Saturday, September 8, 2018

Review of "Illegal," by Eoin Colfer and Andrew Donkin

Review of
Illegal by Eoin Colfer and Andrew Donkin ISBN 9781492662143

Five out of five stars
 This “true” story will tug at the heart of any feeling person, although it likely will have no effect on those Americans and Europeans that advocate a no tolerance position regarding immigration. The quotation marks are used to signify that while the main characters in the story may technically be fictional, what they and their fellow travelers experience is not. Thousands of people reach the level of desperation where they are willing to risk the high probability of death in the desert or death at sea in order to flee their country and travel to Europe in search of a better life.
Ebo and Kwame are brothers living a desperate life in the African country of Niger. Fed up with no prospects, they separately leave their village and travel to the city of Agadez. While there they save up money for a journey across the Sahara Desert to the Mediterranean Coast. It is a dangerous journey, for those they hire to transport them have no real interest in anything other than their money.

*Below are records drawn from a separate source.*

{"formula": "HfSb2", "sg": "#129", "xc": "PET-MAD-S 1.6 (machine-learned potential)", "cell volume per atom [Å³ per atom]": 24.2, "observed": "HfSb2 (Pnnm): volume 24.00 Å³/atom (diffraction)"}
{"formula": "Ge2HfO8Ti", "sg": "#13", "case": "(2+2) SL", "xc": "CHGNet 0.3.0+D3(BJ) (machine-learned potential)", "cell volume per atom [Å³ per atom]": 10.0}
{"formula": "zinc-blende HgSe", "sg": "F-43m", "xc": "r2SCAN", "cell volume per atom [Å³ per atom]": 29.7, "observed": "volume 28.07 Å³/atom (diffraction)"}
{"formula": "TaPtSe4", "sg": "P-3m1", "case": "1 + 1 superlattice", "xc": "LDA", "cell volume per atom [Å³ per atom]": 20.7}
{"formula": "Al3CuSc2", "sg": "#156", "xc": "PBEsol", "cell volume per atom [Å³ per atom]": 17.3}
{"formula": "AgCu2I2Br2", "sg": "P-42m", "case": "2 + 2 superlattice", "xc": "r2SCAN", "cell volume per atom [Å³ per atom]": 29.7}
{"formula": "Ta3Ti3WIr5", "sg": "Cmmm", "case": "2 + 2 superlattice", "xc": "HSE06", "cell volume per atom [Å³ per atom]": 15.4}
{"formula": "Ir3Rh3Sn2", "sg": "#166", "case": "(1+1) SL", "xc": "PET-OMAD-S (machine-learned potential)", "cell volume per atom [Å³ per atom]": 15.0}
{"formula": "AgBa2IrS4", "sg": "#38", "case": "(2+2) SL", "xc": "HSE12+SOC", "cell volume per atom [Å³ per atom]": 25.9}
{"formula": "Al2AsBiH2Rb2", "sg": "#6", "case": "(1+1) SL", "xc": "r2SCAN", "cell volume per atom [Å³ per atom]": 26.1}
{"formula": "BCGa2Hf4", "sg": "#160", "case": "(2+2) SL", "xc": "r2SCAN", "cell volume per atom [Å³ per atom]": 16.9}
{"formula": "TiWSi2O8", "sg": "Imm2", "case": "1 + 1 superlattice", "xc": "r2SCAN", "cell volume per atom [Å³ per atom]": 9.3}
{"formula": "galena (PbS)", "xc": "PBEsol", "cell volume per atom [Å³ per atom]": 25.7, "observed": "volume 26.06 Å³/atom (250 K, diffraction)"}
{"formula": "Ni4RhTi", "sg": "#216", "xc": "PBEsol", "cell volume per atom [Å³ per atom]": 11.6}
{"formula": "AgCoCu4Ta2", "sg": "#25", "case": "(1+1) SL", "xc": "EAM (force field)", "remark": "doubtful: it relaxed to a cell whose proportions differ from the given one's by over 8%", "cell volume per atom [Å³ per atom]": 13.5}
{"formula": "BiNi3", "sg": "#221", "xc": "LDA", "cell volume per atom [Å³ per atom]": 13.1}
{"formula": "PbS6SnTh2", "sg": "#2", "case": "(2+2) SL", "xc": "PBEsol", "cell volume per atom [Å³ per atom]": 24.4}
{"formula": "FeN4Ru", "sg": "#18", "case": "(2+2) SL", "xc": "WC", "cell volume per atom [Å³ per atom]": 8.2}
{"formula": "AgInPt2", "sg": "#123", "xc": "r2SCAN", "cell volume per atom [Å³ per atom]": 16.9}
{"formula": "RhAl2Cu2", "sg": "P4/m", "case": "1 + 1 superlattice", "xc": "r2SCAN", "cell volume per atom [Å³ per atom]": 12.9}
{"formula": "Cu2InSn", "sg": "#164", "case": "(2+2) SL", "xc": "HSE06", "cell volume per atom [Å³ per atom]": 18.9}
{"formula": "CsS2Tb", "sg": "#166", "xc": "PET-OMat-S (machine-learned potential)", "cell volume per atom [Å³ per atom]": 29.7}
{"formula": "AsBiInP", "sg": "#160", "case": "(2+2) SL", "xc": "PBEsol", "cell volume per atom [Å³ per atom]": 23.3}
{"formula": "CsRbC2N2", "sg": "Pc", "case": "2 + 2 superlattice", "xc": "PBEsol", "cell volume per atom [Å³ per atom]": 22.8}
{"formula": "Cu2GeSSe2", "sg": "#36", "xc": "PET-OMat-S (machine-learned potential)", "cell volume per atom [Å³ per atom]": 21.0}
{"formula": "AgCdP2Sc", "sg": "#156", "xc": "HSE06", "cell volume per atom [Å³ per atom]": 19.4}
{"formula": "rock-salt HfN", "sg": "#225", "xc": "rev-vdW-DF2", "cell volume per atom [Å³ per atom]": 11.5, "observed": "volume 11.53 Å³/atom (diffraction)"}
{"formula": "O3PbZr", "sg": "#38", "xc": "PBEsol", "cell volume per atom [Å³ per atom]": 14.4, "observed": "volume 14.36 Å³/atom (diffraction)"}
{"formula": "CdHfPd2", "sg": "#225", "xc": "HSE06", "cell volume per atom [Å³ per atom]": 17.4}
{"formula": "As2Ga3InNP", "sg": "#25", "case": "(1+1) SL", "xc": "PET-OMat-S (machine-learned potential)", "cell volume per atom [Å³ per atom]": 20.8}
{"formula": "Au2Ta3W3", "sg": "#148", "case": "(2+2) SL", "xc": "EAM (force field)", "cell volume per atom [Å³ per atom]": 17.9}
{"formula": "Ba8GeP2Pb", "sg": "#123", "case": "(2+2) SL", "xc": "PBEsol", "cell volume per atom [Å³ per atom]": 39.8}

Many people die making that journey.
 They reach Tripoli in Libya and they once again work to earn money for further passage across the sea. While there, they live in a storm drain to save lodging money and avoid thieves as well as police that will demand graft. Once they have enough, they are placed on a small blow-up boat with a motor and sent off across the Mediterranean Sea towards Italy. There is not enough gas for the motor and the boat leaks, so they end up stranded and floating in the water.
 They are “lucky” in that another ship comes by, and they are rescued. However, it is not a great stroke of luck as it is a ship already overloaded with refugees. When an Italian helicopter and small boat arrive, the crowd pushes forward and the now unbalanced ship overturns, throwing people into the water and eventually sinking with many people unable to get out in time. The people in the helicopter throw down life jackets, but there are far too few for the number of people in the water. Ebo survives the ordeal while Kwame drowns. Of the hundreds of people on the ship, very few survive.
 There is a second short story and it is about a young woman named Helen that was born in Eritrea. She fled to Sudan where she lived in hiding for many years before she paid traffickers to supposedly take her to Italy. After a harrowing journey where she spent time in a prison in Libya, managed to make it to Italy, traveled to France, got pregnant and ended up in Leeds where she lost her baby. Even after all of that, she is thankful to be alive and would like to get educated so that she can be a nurse.
 The point of these stories is to demonstrate the desperation of the people that are attempting the journey to Europe and the hope of having any kind of life there. Lost on those that are fearful of immigrants is the fact that these people are fleeing horrific circumstances where their choices are often between a slow and fast death. While the real solution is the uplifting of the people in their countries of origin, it takes a very hard heart to read stories like this and not want to do something to aid these people with so few options and all of them bad.